Cited http://isweb.uni-koblenz.de/Research/Tagdataset and
http://tagora-project.edu

First question, from the conference
host, was about whether the user interface affects tagging behavior?
[Here I am, thinking that I’m an idiot, and a big-shot followed up on
something that dimly appeared to my Humanities brain. I confess I
didn’t follow the answer but that’s my fault — I was high-fiving
myself for having wondered about that earlier.]

Todd
presented. Organization of knowledge… the printing press was “a
start” at organizing human knowledge. [Well… the codex, the classical
form of the argument, rhyme, abstract thought… but I digress.]

Great–
Todd notes that the audience doesn’t need an introduction to tagging,
but notes the value of communicating the way he frames tagging. We all
have individualistic motivations for tagging, but the result is a
global knowledge map; the research posits that tags create a
lower-dimensional representation of the material the tags describe.

This
is a distributive process with hundreds and thousands of users, and
trying to infer high-level behavior is challenging.  If we sample
therefore don’t know whether we’re sampling the data accurately. Noted
the Measure/Model/Innovate cycle, and indicated roadblocks when you’re
measuring a dataset that you don’t own.

Information theory — how much information do tags tell us about an underlying document.

Entropy
measures the uncertainty in a dataset. A heterogenous set has maximun
entropy at log n, minimum of 0. You can increase entropy by increasing
the number of things in your dataset; or you can keep n constant and
make data more uniform [did he mean to say less uniform?]

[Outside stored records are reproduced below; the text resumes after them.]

Computed values

r²SCAN+rVV10 predicts that an orthorhombic Mg<sub>3</sub>CdSe<sub>4</sub>(010) slab (space group Pmn2<sub>1</sub>, #31) has a surface energy per unit area of 0.53 J m⁻².
r²SCAN+rVV10 gives an orthorhombic Na<sub>3</sub>AlAs<sub>2</sub>(010) slab (space group Ibam, #72) a surface energy per unit area of 0.40 J m⁻².
r²SCAN+rVV10 predicts that a monoclinic InNb<sub>3</sub>O<sub>9</sub>(001) slab (space group P2<sub>1</sub>/c, #14) has a surface energy per unit area of 1.14 J m⁻².
r²SCAN predicts that a hexagonal Sc<sub>4</sub>SnN<sub>3</sub>(10-12) slab (space group P6<sub>3</sub>/mmc, #194) has a surface energy per unit area of 1.65 J m⁻².
r²SCAN predicts that a tetragonal La<sub>2</sub>ReO<sub>5</sub>(101) slab (space group I4/m, #87) has a surface energy per unit area of 0.96 J m⁻².
r²SCAN predicts that a MgAgAs-type hafnium nickel tin(210) slab (NSP calculation) has a surface energy per unit area of 2.20 J m⁻².
r²SCAN predicts that a triclinic LiAg<sub>3</sub>O<sub>4</sub>(111) slab (space group P-1, #2) has a surface energy per unit area of 0.74 J m⁻².
r²SCAN+rVV10 gives a tetragonal Zn<sub>2</sub>SiSe<sub>4</sub>(211) slab (space group I-42m, #121) a surface energy per unit area of 0.57 J m⁻².
r²SCAN predicts that a rhombohedral Fe<sub>4</sub>Co<sub>3</sub>Ge(10-11) slab (space group R-3m, #166) has a surface energy per unit area of 1.77 J m⁻².
r²SCAN+rVV10 gives an orthorhombic NaRhBi(101) slab (space group Pnma, #62) a surface energy per unit area of 0.59 J m⁻².
r²SCAN predicts that a monoclinic Sr<sub>2</sub>Ag<sub>3</sub>Al(001) slab (space group Cm, #8) has a surface energy per unit area of 0.55 J m⁻².
PBEsol predicts that a monoclinic Sc<sub>4</sub>Zn(201) slab (space group C2/m, #12) has a surface energy per unit area of 1.33 J m⁻².
r²SCAN+rVV10 predicts that a monoclinic Lu(OH)<sub>2</sub>Cl(100) slab (space group P2<sub>1</sub>/m, #11) has a surface energy per unit area of 0.52 J m⁻².
r²SCAN predicts that an orthorhombic Sr<sub>2</sub>Y<sub>2</sub>O<sub>5</sub>(100) slab (space group Cmce, #64) has a surface energy per unit area of 1.01 J m⁻².
r²SCAN gives a dolomite-type SrSn(BO<sub>3</sub>)<sub>2</sub>(01-12) slab a surface energy per unit area of 0.88 J m⁻².
r²SCAN predicts that a cubic TiMoTc<sub>2</sub>(210) slab (space group Fm-3m, #225) has a surface energy per unit area of 3.34 J m⁻².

[I lost track for a while because my blog was having trouble saving…  picking back up]

Overview of the data collected from deli.cio.us over about 120 weeks. The number of documents increases rapidly… there have to be many tags for every individual document that comes into the system.

Entropy of the document set is rising… the diversity of the document set is increasing over time. People are creating new content for the system, rather than re-enforcing opinions that have already been entered into the system. This is good for del.icio.us in the long term.

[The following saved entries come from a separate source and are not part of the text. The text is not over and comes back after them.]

Simulation summary

r²SCAN run on tetragonal BiCmV2O8 (space group No. 119) finished: mean Bader basin volume (Bi) = 16.2 Å³, mean Bader basin volume (Cm) = 16.4 Å³, mean Bader basin volume (V) = 7.5 Å³, mean Bader basin volume (O) = 15.5 Å³
r²SCAN run on monoclinic Ir6CoV3 (space group No. 11) finished: mean Bader basin volume (V) = 8.7 Å³, mean Bader basin volume (Co) = 10.1 Å³, mean Bader basin volume (Ir) = 16.5 Å³
r²SCAN run on BaPtZn2Sn (space group I4mm) finished: mean Bader basin volume (Ba) = 25.8 Å³, mean Bader basin volume (Pt) = 28.0 Å³, mean Bader basin volume (Zn) = 17.1 Å³, mean Bader basin volume (Sn) = 28.2 Å³
r2SCAN+rVV10 run on C6H2K2N2O4 (space group Pnma) finished: mean Bader basin volume (K) = 18.5 Å³, mean Bader basin volume (C) = 7.3 Å³, mean Bader basin volume (O) = 16.6 Å³, mean Bader basin volume (N) = 14.8 Å³, mean Bader basin volume (H) = 5.4 Å³
r²SCAN run on MoO3 (space group Pc) finished: mean Bader basin volume (Mo) = 9.0 Å³, mean Bader basin volume (O) = 14.8 Å³
r²SCAN run on SrAg9Zn3 (space group C2/m) finished: mean Bader basin volume (Sr) = 18.6 Å³, mean Bader basin volume (Ag) = 19.4 Å³, mean Bader basin volume (Zn) = 14.4 Å³
r²SCAN run on monoclinic NbCa3O6 (space group No. 14) finished: mean Bader basin volume (Ca) = 11.7 Å³, mean Bader basin volume (Nb) = 8.8 Å³, mean Bader basin volume (O) = 14.8 Å³
r²SCAN run on monoclinic RhScLa2O6 (space group No. 14) finished: mean Bader basin volume (La) = 17.8 Å³, mean Bader basin volume (Sc) = 8.0 Å³, mean Bader basin volume (Rh) = 11.5 Å³, mean Bader basin volume (O) = 12.2 Å³
r²SCAN run on tetragonal RuNiSrB2 (space group No. 119) finished: mean Bader basin volume (Sr) = 18.6 Å³, mean Bader basin volume (Ni) = 12.6 Å³, mean Bader basin volume (Ru) = 17.7 Å³, mean Bader basin volume (B) = 13.2 Å³
r²SCAN run on tetragonal Au4Cs5F (space group No. 79) finished: mean Bader basin volume (Cs) = 39.8 Å³, mean Bader basin volume (Au) = 51.0 Å³, mean Bader basin volume (F) = 21.2 Å³
r²SCAN run on hexagonal Sn3Pt2Sc3 (space group No. 189) finished: mean Bader basin volume (Sc) = 11.0 Å³, mean Bader basin volume (Pt) = 25.8 Å³, mean Bader basin volume (Sn) = 26.1 Å³
r2SCAN+U run on trigonal Ni2SrTl3F9 (space group No. 164) finished: mean Bader basin volume (Tl) = 26.8 Å³, mean Bader basin volume (Sr) = 16.1 Å³, mean Bader basin volume (Ni) = 8.7 Å³, mean Bader basin volume (F) = 13.6 Å³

Tagging in delicious is both encoding and retrieving. Encoding — users have some notion of document space and future use; how likely are you to use a document in the future? We’re sending a message to ourself in the future that we’re going to have to retrieve. [How intersting — this concept might be very useful in getting students to think about the value of taking notes in class or annotating their journey through a challenging academic or literary text.]

Around week 80, there’s a dramatic stabilization of the entropy curve. The number of tags are increasing over time. People are becoming more and more likely to set up a tag that’s already in the document space. [What happened around that time to create that change? Did some blogging tool or some content site like Wired add “delicious” tags to its content?]

Tag “efficiency” is decreasing — crested around week 40.  Tags are becoming less and less signficant. The descriptive power of English is limited.

Do people change their behaviors to re-capture some of that efficiency? People are starting to add more tags to each item in response to the navigation pressure. Ziff’s principle of least effort. If you are just archiving a document, you probably won’t put much effort into the tagging.  Putting the notion of tagging in to the framework of information theory.

[My observation… the delicious interface changes over time, so the nature of tagging changes over time.]

Rather than delicious suggesting tags others have used, try asking the user to come up with new tags [as Google does in its picture-tagging game].

[During the Q and A I asked whether the drop at week 80 was realted to a change in the del.icio.us interface, but Todd says not. They did notice other phenomena that corresponded with changes in the user interface.]